The solution is to make them accessible through the search list. There are
several ways of doing this, none entirely elegant (within this particular
programming paradigm, see later), but some better than others. Here's two:
1. Adam Kleczkowski's solution. Make yn, nn and xn global variables using
assignments such as
assign("yn",yn,0)
assign("nn",nn,0)
assign("xn",xn,0)
within the function. This puts them in frame 0, the frame of the
session, which means they cease to be when the session is finished, so
they could cause problems later in the session if you have other
variables called yn, nn or xn. I prefer to work with data frames and to
put the variables in frame 1 so that they die with the expression:
hn.plot <- function(yn, nn, xn)
{
assign(".df", data.frame(yn = yn, nn = nn, xn = xn), frame = 1)
fitit.glm <- glm(cbind(yn, nn - yn) ~ xn, family = binomial, data = .df)
residuals(fitit.glm)/sqrt(1 - lm.influence(fitit.glm)$hat)
}
This way the data frame dies silently when the expression is complete.
You could be in trouble, though, if the expression itself involved
another variable called ".df".
2. Put the variables in a data frame temporarily sitting at position 1 of
the search list itself:
hn.plot <- function(yn, nn, xn)
{
attach(data.frame(yn = yn, nn = nn, xn = xn), 1)
on.exit(detach(1))
fitit.glm <- glm(cbind(yn, nn - yn) ~ xn, family = binomial)

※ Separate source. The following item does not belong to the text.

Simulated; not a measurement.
{"formula": "Ag2ZnSnTe4", "space_group": "I-4", "property": "point defect", "of": {"defect": "Zn on Sn's site"}, "method": {"name": "HSE06 supercell at one k-point, with the atoms held where r²SCAN+rVV10 left them after a search in PBEsol, and corrected for its size", "program": "VASP 6.6.1, with our DFT code for the band gap and the permittivities, and pydefect 0.10.1 for the correction"}, "notes": ["Charges from 0 to −2 were calculated, in a supercell of 48 atoms whose images lie 11.8 Å apart. There, at one mean-value k-point, away from Γ, VASP relaxed eight defect structures with PBEsol, and then, with r²SCAN+rVV10, the best at each charge that the defect held. A relaxation stops, often at its first step in the second functional, once it is predicted to gain under 4 meV more in the first or 8 meV in the second, and that gain is counted. One that runs out of steps may have up to 50 meV left. The size correction (after Kumagai and Oba) uses a static permittivity of 11.2 to 11.9 by axis, from our DFT code's perturbation theory with r²SCAN. That functional gives this crystal a direct gap of only 0.45 eV, so the permittivity is a rough one, from a coarse k-mesh that avoids the points of high symmetry.", "This Zn has no valence electron left to give once the defect's charge is −2, so at 0 the further holes are on the host's atoms. Only the nearest neighbours are listed, so longer bonds may be left out.", "The remaining notes are on the crystal's structure and ground state.", "The ground state's two gaps alone don't show whether spin–orbit coupling has inverted the bands.", "r²SCAN+rVV10 puts Cu's and Ag's filled d levels too high, so such a compound's gap is typically 0.6 to 1.1 eV too narrow, and can close.", "With spin–orbit coupling a gap in r²SCAN+rVV10 is usually too narrow, unless the bands are inverted, so it needn't be nearer the real one than the gap without."], "caution": "Some of these results are doubtful; see the notes after them.", "values": {"host_band_gap_eV": 0.88, "stable_charges": [0, -1, -2], "further_charges_may_be_stable": true, "transition_levels": [{"charges": "0/-1", "above_valence_band_eV": null, "below_conduction_band_eV": null}, {"charges": "-1/-2", "above_valence_band_eV": null, "below_conduction_band_eV": null}]}, "structure": {"cell": {"a": 6.388, "c": 12.38}, "sites": [["Ag", "2a", 0, 0, 0], ["Ag", "2c", 0, 0.5, 0.25], ["Zn", "2b", 0, 0, 0.5], ["Sn", "2d", 0, 0.5, 0.75], ["Te", "8g", 0.241, 0.2419, 0.3806]], "relaxed_in": "r²SCAN+rVV10", "starting_structure": "a calculated one, made by putting other elements into a structure from the Materials Project or the Crystallography Open Database and relaxing it with the learned potential PET-OMat"}, "ground_state": {"method": "r²SCAN+rVV10", "program": "our DFT code", "energy_above_hull_meV_per_atom": 18, "magnetic_order": "none"}, "notes_on_the_results": {"notes": ["VASP then ran HSE06 on three of the defect's structures and on the perfect cell, with the atoms held. Those are the states that were stable in r²SCAN or might become so, and the hybrid hasn't tested any other charge. The valence-band top is the perfect cell's highest level, moved by r²SCAN's step from its k-point to the true top, and the gap of 0.9 eV is HSE06's by our DFT code. These values leave out spin–orbit coupling, which narrows the ground state's gap by 0.18 eV.", "A carrier is widely spread in the hybrid. In so small a cell its exchange with itself and the size correction then make its level too deep, so that isn't settled. In our tests such acceptors came out 0.15 to 0.35 eV deeper than measured.", "As the Fermi level rises through the gap, the defect's charge goes from 0 to −1, then −2. (0/−1) isn't settled, and came out 0.12 eV above the valence-band top and 0.76 eV below the conduction-band bottom. (−1/−2) isn't settled, and came out 0.41 eV above the valence-band top and 0.47 eV below the conduction-band bottom. No positive state was found to be stable in the gap.", "Counting from the valence-band top, the study from r²SCAN+rVV10's energies, in the same gap, has (0/−1) at 0.03 eV; (−1/−2) at 0.29 eV.", "At a charge of −2, it has 4 Te at 2.62 Å, where Sn had 4 Te at 2.78 Å. At a charge of −1, with one unpaired electron and 36% of the atoms' spin on five Te, it has 4 Te at 2.61 to 2.64 Å, where Sn had 4 Te at 2.78 Å. At a charge of 0, it has 4 Te at 2.60 to 2.66 Å, where Sn had 4 Te at 2.78 Å.", "At a charge of 0 and −1 a carrier has a wide orbital, which in so small a cell gains up to 0.09 eV too much by exchange with itself, so it may be bound that much less.", "No run was made at a positive charge, since the search stops where PBEsol shows no level of the defect's own for more holes, so such a state isn't ruled out."], "on_the_method": {"known_error": "This sort of defect wasn't checked systematically, but donors' levels deeper than 0.1 eV were 0.3 eV from measured ones on average, and anion vacancies' 0.5 eV."}}, "run_times": {"this_property": ["Our DFT code, r²SCAN single point, 2 runs (8 atoms): 10 s (36 k-points) and 22 s (144 k-points) on 4 vCPUs.", "Our DFT code, r²SCAN single point with band energies, 2 runs (8 atoms, 5×5×5 k-mesh): 15 s (bands at 3 k-points) and 41 s (bands at 80 k-points) on 4 vCPUs.", "Our DFT code, HSE06 single point with band energies (8 atoms, 75 k-points, bands at 1 k-point): 80 s on 16 vCPUs (AMD EPYC).", "Our DFT code, HSE06 single point (8 atoms, 75 k-points): 65 s on 16 vCPUs (AMD EPYC).", "Our DFT code, r²SCAN single point with band energies (8 atoms, 75 k-points, bands at 4 k-points): 7 s on 4 vCPUs (Intel Xeon 6975P-C).", "Our DFT code, r²SCAN DFPT permittivity and Born charges with their ground state (8 atoms, 32 k-points): 1.8 min on 16 vCPUs (AMD EPYC).", "Our DFT code, r²SCAN DFPT Γ-point phonons with their ground state (8 atoms, 32 k-points): 62 min on 4 vCPUs (Intel Xeon Platinum 8488C).", "pydefect, finite-size charge corrections, 9 runs: 2 to 3 s each on 4 vCPUs (AMD EPYC), summing to 24 s.", "Its runs, timed or not, include those on the perfect crystal, and the semilocal search for the defect's structures."]}}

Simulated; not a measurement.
{"material": "amorphous Ca₅₀Si₅₀ oxide", "nominal_atomic_percent": {"Ca": 20.0, "O": 60.0, "Si": 20.0}, "how_its_cells_were_made": "The learned potential PET-MAD-S 1.6 cooled 6 melts of about 100 atoms (starting temperature 3700 to 4100 K) at 82 to 90 K/ps, with its pressure corrected to DFT's, to 45% of their starting temperature, and then to 300 K in a few ps. VASP, in r²SCAN+rVV10 without spin, then relaxed each glass's atoms and volume at 0 K. Springs kept the hot anions from pairing. So fast a quench leaves more disorder than a real glass has, and the composition may really crystallise or unmix.", "cell": "Number 6 of 6. One cell's values scatter about the glass's.", "atoms_in_the_cell": {"Ca": 20, "O": 60, "Si": 20}, "structure": {"method": "A learned potential's quench, last relaxed in r²SCAN+rVV10 by our DFT code.", "cubic_cell_side_angstrom": 11.142, "positions_angstrom": {"Ca": [[9.56, 3.82, 5.96], [9.81, 6.71, 3.51], [4.75, 0.7, 9.12], [8.04, 10.98, 10.64], [5.39, 5.41, 9.07], [10.76, 2.52, 10.7], [1.09, 10.68, 9.62], [6.97, 1.43, 3.89], [7.13, 2.18, 7.61], [2.72, 7.7, 7.78], [9.63, 9.77, 5.53], [3.41, 7.26, 0.98], [11.06, 6.6, 10.42], [7.37, 6.3, 0.7], [4.01, 9.52, 4.39], [1.12, 1.74, 6.41], [5.2, 10.84, 1.35], [1.19, 3.5, 3.17], [4.74, 4.3, 1.94], [6.73, 7.12, 6.11]], "O": [[5.17, 3.0, 8.36], [3.16, 4.46, 8.83], [5.9, 10.06, 10.5], [9.01, 0.59, 4.58], [10.83, 3.63, 1.48], [2.93, 6.01, 5.12], [6.2, 4.26, 11.13], [1.43, 1.25, 0.04], [8.06, 5.44, 4.8], [10.87, 2.53, 4.69], [0.93, 6.42, 8.17], [8.39, 10.65, 8.24], [7.29, 5.94, 7.95], [4.47, 6.35, 7.17], [4.76, 0.65, 3.55], [7.31, 3.1, 5.6], [11.06, 10.97, 7.47], [8.56, 3.0, 0.45], [8.86, 6.12, 10.15], [3.06, 2.31, 2.14], [5.13, 7.4, 10.28], [9.19, 9.59, 0.93], [2.21, 6.1, 10.69], [6.07, 0.17, 7.27], [8.69, 5.16, 2.07], [7.94, 3.81, 9.21], [10.09, 0.61, 9.78], [0.07, 8.88, 10.45], [8.94, 2.55, 2.94], [0.66, 3.9, 6.89], [7.13, 8.27, 1.96], [0.65, 4.29, 9.57], [2.47, 1.88, 4.6], [5.51, 5.18, 5.15], [7.35, 10.89, 2.16], [9.82, 5.09, 7.92], [10.98, 7.91, 5.44], [9.08, 8.99, 3.49], [2.79, 5.52, 2.53], [0.57, 5.5, 3.94], [4.09, 1.18, 0.06], [0.64, 9.74, 1.65], [2.8, 1.83, 8.07], [5.66, 8.0, 4.27], [3.63, 3.84, 6.4], [6.21, 8.85, 8.27], [0.65, 10.1, 4.35], [5.4, 6.43, 1.97], [4.51, 8.88, 2.18], [10.57, 7.37, 1.37], [3.69, 9.39, 9.17], [6.84, 1.68, 10.14], [1.9, 7.85, 3.66], [2.48, 11.03, 2.82], [2.71, 3.56, 0.07], [11.04, 0.87, 2.73], [6.35, 3.61, 3.27], [9.41, 1.92, 7.5], [2.4, 8.97, 5.95], [7.56, 9.25, 6.16]], "Si": [[5.68, 7.85, 2.69], [1.17, 8.62, 4.97], [7.26, 3.16, 10.58], [2.79, 1.96, 0.49], [2.01, 6.19, 3.78], [5.2, 8.88, 9.61], [2.19, 4.63, 10.11], [6.86, 4.34, 4.63], [9.97, 1.57, 3.79], [7.02, 10.03, 7.43], [0.33, 4.97, 7.98], [8.2, 9.51, 2.29], [3.27, 1.23, 3.41], [9.25, 3.71, 1.8], [8.47, 5.35, 8.82], [3.65, 3.17, 7.88], [10.68, 8.86, 0.83], [0.87, 10.73, 2.87], [4.12, 5.33, 5.97], [9.76, 0.51, 8.18]]}}, "density": {"method": "The volume that VASP's r²SCAN+rVV10 gave after the learned potential's quench.", "known_error": "It was 4% from the measured density (root mean square) in 45 oxide glasses and dense films.", "g_per_cm3": 2.79}, "thermal_conductivity": {"method": "Calculated by the harmonic theory of Allen and Feldman, in r²SCAN+rVV10 without spin, by our plane-wave PAW DFT code. That relaxed the cell's atoms again at its volume, to 0.003 eV/Å, and found its force constants by perturbation theory, at 500 eV and Γ. They were interpolated to 4×4×4 wavevectors, with the long-ranged forces of the Born charges. A mode's diffusivity sums its couplings to the others by the heat flux, and we gave that sum's delta function a Gaussian's standard deviation of 1.2 meV, which is four spacings of the lower half of the modes. The modes have Bose–Einstein statistics, and the structure is frozen at every temperature. Anharmonicity, the long free paths of sound waves, any electrons' heat and a film's interfaces are left out.", "known_error": "It usually reads low, and it failed its check on films. For about 55 bulk oxide glasses at room temperature, it gave a median 0.8 of the measured value, and 0.65 to 1.1 for eight in ten. About a quarter of those were measured as diffusivities, which we multiplied by our own heat capacities. For 19 oxide and nitride films the median was 0.8 too, but that range was 0.5 to 1.6, and it predicted the changes between one laboratory's films no better than assuming none. In–Zn and In–Ga–Zn oxides read 0.45 to 0.75, and no oxide of Hf or Zr could be checked. Other temperatures are nearly unchecked, and the cold values can be much lower still, as Si₃N₄'s was at 100 K.", "at_300_k_w_per_m_k": 0.803, "along_x_y_and_z_at_300_k_w_per_m_k": [0.902, 0.773, 0.734], "by_temperature_w_per_m_k": {"100 K": 0.462, "150 K": 0.61, "200 K": 0.701, "250 K": 0.761, "300 K": 0.803, "400 K": 0.858, "500 K": 0.891, "600 K": 0.912}}, "dielectric_response": {"method": "Perturbation theory in r²SCAN+rVV10 by our DFT code, on a shifted 2×2×2 mesh, with the ions' part from the harmonic modes at Γ. One soft mode can dominate that part in a cell.", "known_error": "These weren't themselves checked against measurements. In 356 oxide cells both constants were a median 2% above those of a method in VASP, whose static constant erred by about 25% against measured oxides. That one was 1.6 to 1.8 times too high for five of nine films with much La or Zr, and only 0.4 to 0.6 of the four highest measured constants, those of Nb₂O₅, SrTa₂O₆, LaLuO₃ and a bismuth borate.", "electronic_dielectric_constant": 2.67, "static_dielectric_constant": 9.28, "mean_born_charges_e": {"Ca": 2.35, "O": -1.78, "Si": 3.01}}, "run_times": ["r²SCAN+rVV10 relaxation, perturbation theory with a field and Allen–Feldman sums in our DFT code (100 atoms): 557 s on 16 vCPUs (AMD EPYC)."]}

residuals(fitit.glm)/sqrt(1 - lm.influence(fitit.glm)$hat)
}
__________________________________________________
Obligatory paternalistic advice:
Whether the local frame of the function should be on the search list or not
is a topic of some debate, but the fact is it is *not* and to change this
would break so many things in S it seems unlikely to happen. Rather than
wait for that day which may never come, it seems better for now to embrace
the object oriented style of programming more fully. Work with variables
in *data frames* and always use the data= argument of the fitting function
to make them part of the fitted model object. In this way the variables go
wherever the object goes and the problem simply does not arise.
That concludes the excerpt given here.